Scalfari:  I am grateful for this question. The answer is this: I believe in Being, that is in the tissue from which forms, bodies arise.

Bergoglio:  “And I believe in God, not in a Catholic God, there is no Catholic God.   There is God and I believe in Jesus Christ, his incarnation. Jesus is my teacher and my pastor, but God, the Father, Abba, is the light and the Creator. This is my Being. Do you think we are very far apart?”

Scalfari:  We are distant in our thinking, but similar as human beings, unconsciously animated by our instincts that turn into impulses, feelings and will, thought and reason. In this we are alike.

Bergoglio:  “But can you define what you call Being?”

Scalfari:  Being is a fabric of energy. Chaotic but indestructible energy and eternal chaos. Forms emerge from that energy when it reaches the point of exploding. The forms have their own laws, their magnetic fields, their chemical elements, which combine randomly, evolve, and are eventually extinguished but their energy is not destroyed. Man is probably the only animal endowed with thought, at least in our planet and solar system. I said that he is driven by instincts and desires but I would add that he also contains within himself a resonance, an echo, a vocation of chaos.

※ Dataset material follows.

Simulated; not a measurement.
{"formula": "BaSrMgAs2", "space_group": "Cmc2_1", "property": "refractive index and optical absorption", "method": {"name": "r²SCAN+rVV10 by independent particles, moved to HSE06's gap, without excitons, local fields, phonons or spin–orbit coupling", "program": "dft", "known_error": "In our tests on 54 crystals with direct gaps over 1.2 eV, it missed the refractive index measured below the gap by 3% on average, while Abbe numbers were about a quarter too high, and absorption near the edge was often only half the measured."}, "notes": ["The onsets share the error of HSE06's gap. In our tests on 150 semiconductors to which it gave 1 to 4 eV, HSE06 missed the measured gap by 0.3 eV on average, and was up to about 1 eV too narrow in ionic ones.", "The remaining notes are on the crystal's structure and ground state.", "The gap in r²SCAN+rVV10 is typically 20 to 30% too narrow, by our tests."], "caution": "Some of these results are doubtful; see the notes after them.", "values": {"refractive_index_at_long_wavelengths": 2.83, "electronic_permittivity": 8.02, "refractive_index_at_589_nm": 3.5, "refractive_index_at_589_nm_by_polarisation": {"along a": 3.47, "along b": 3.38, "along c": 3.63}, "birefringence_at_long_wavelengths": 0.056, "birefringence_at_589_nm": 0.252, "abbe_number": null, "onset_of_direct_absorption_at_1_per_μm_eV": 1.81, "onset_above_band_gap_eV": 0.15, "onset_of_direct_absorption_at_10_per_μm_eV": 2.32, "direct_absorption_at_589_nm_per_μm": 4.5, "efficiency_of_an_ideal_solar_cell_0.5_μm_thick_by_direct_absorption_percent": 24.8}, "structure": {"cell": {"a": 4.466, "b": 16.452, "c": 8.246}, "sites": [["Ba", "4a", 0, 0.0503, 0], ["Sr", "4a", 0, 0.2022, 0.3407], ["Mg", "4a", 0, 0.4037, 0.1393], ["As", "4a", 0, 0.1781, 0.7082], ["As", "4a", 0, 0.4428, 0.8085]], "relaxed_in": "r²SCAN+rVV10", "starting_structure": "a calculated one from the Open Quantum Materials Database"}, "ground_state": {"method": "r²SCAN+rVV10", "program": "dft", "energy_above_hull_meV_per_atom": 50, "magnetic_order": "none"}, "notes_on_the_results": {"notes": ["Every transition is moved up by 0.23 eV, which makes the least direct gap 1.66 eV, as in HSE06. That is also its band gap.", "The transition across r²SCAN+rVV10's least direct gap, at Γ, is weak: its Kane energy 2|p|²/m is 0.90 eV, as a mean over polarisations (2.7 along a, 0.00 along b and 0.00 along c). The first transition at that point whose mean Kane energy is 1 eV or more lies 0.13 eV higher.", "Some polarisation reaches 1 per μm at 1.78 eV, and at 1.91 eV all of them do, a spread of 0.13 eV. By axis, it is first reached at 1.78 eV along a, 1.80 eV along b and 1.91 eV along c.", "Up to 9 eV, the mean ε₂, smoothed by 0.1 eV, has a peak of 11 at 3.7 eV.", "Light of 589 nm lies above the direct gap, so the index there is the real part of a complex one, which we haven't tested and which can change fast with the wavelength. The mean index rises by 0.3942 from 656 to 486 nm, for an Abbe number of 6.3, which doesn't count, since the crystal absorbs at or near those wavelengths.", "Sunlight (AM1.5G) offers 23.9 mA/cm² above the band gap of 1.66 eV, of which a film 500 nm thick on a mirror, with no reflection at its front, absorbs 19.9. With only the radiative loss of a perfect absorber with that gap, a film's efficiency would be 24.8%.", "The remaining notes are on the crystal's structure and ground state.", "The crystal lies 50 meV per atom above another structure of this formula, one built by analogy with a form of BaCaMgAs₂, in space group Cmc2_1 too but with its atoms arranged differently."]}, "run_times": {"this_property": ["HSE06 single point with band energies (10 atoms, 48 k-points, bands at 3 k-points): 22 s on 16 vCPUs (AMD EPYC).", "r²SCAN+rVV10 single point with independent-particle optics (10 atoms, 60 k-points, 30-point k-mesh for the optics, 134 bands, k·p interpolation between the k-points): 48 s on 4 vCPUs (AMD EPYC).", "r²SCAN+rVV10 single point with independent-particle optics (10 atoms, 60 k-points, 1 k-point for the optics, 37 empty bands): 34 s on 4 vCPUs (AMD EPYC).", "Together these used 11 vCPU-minutes."]}}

Bergoglio:  “All right. I did not want you to give me a summary of your philosophy and what you have told me is enough for me. From my point of view, God is the light that illuminates the darkness, even if it does not dissolve it, and a spark of divine light is within each of us. In the letter I wrote to you, you will remember I said that our species will end but the light of God will not end and at that point it will invade all souls and it will all be in everyone.”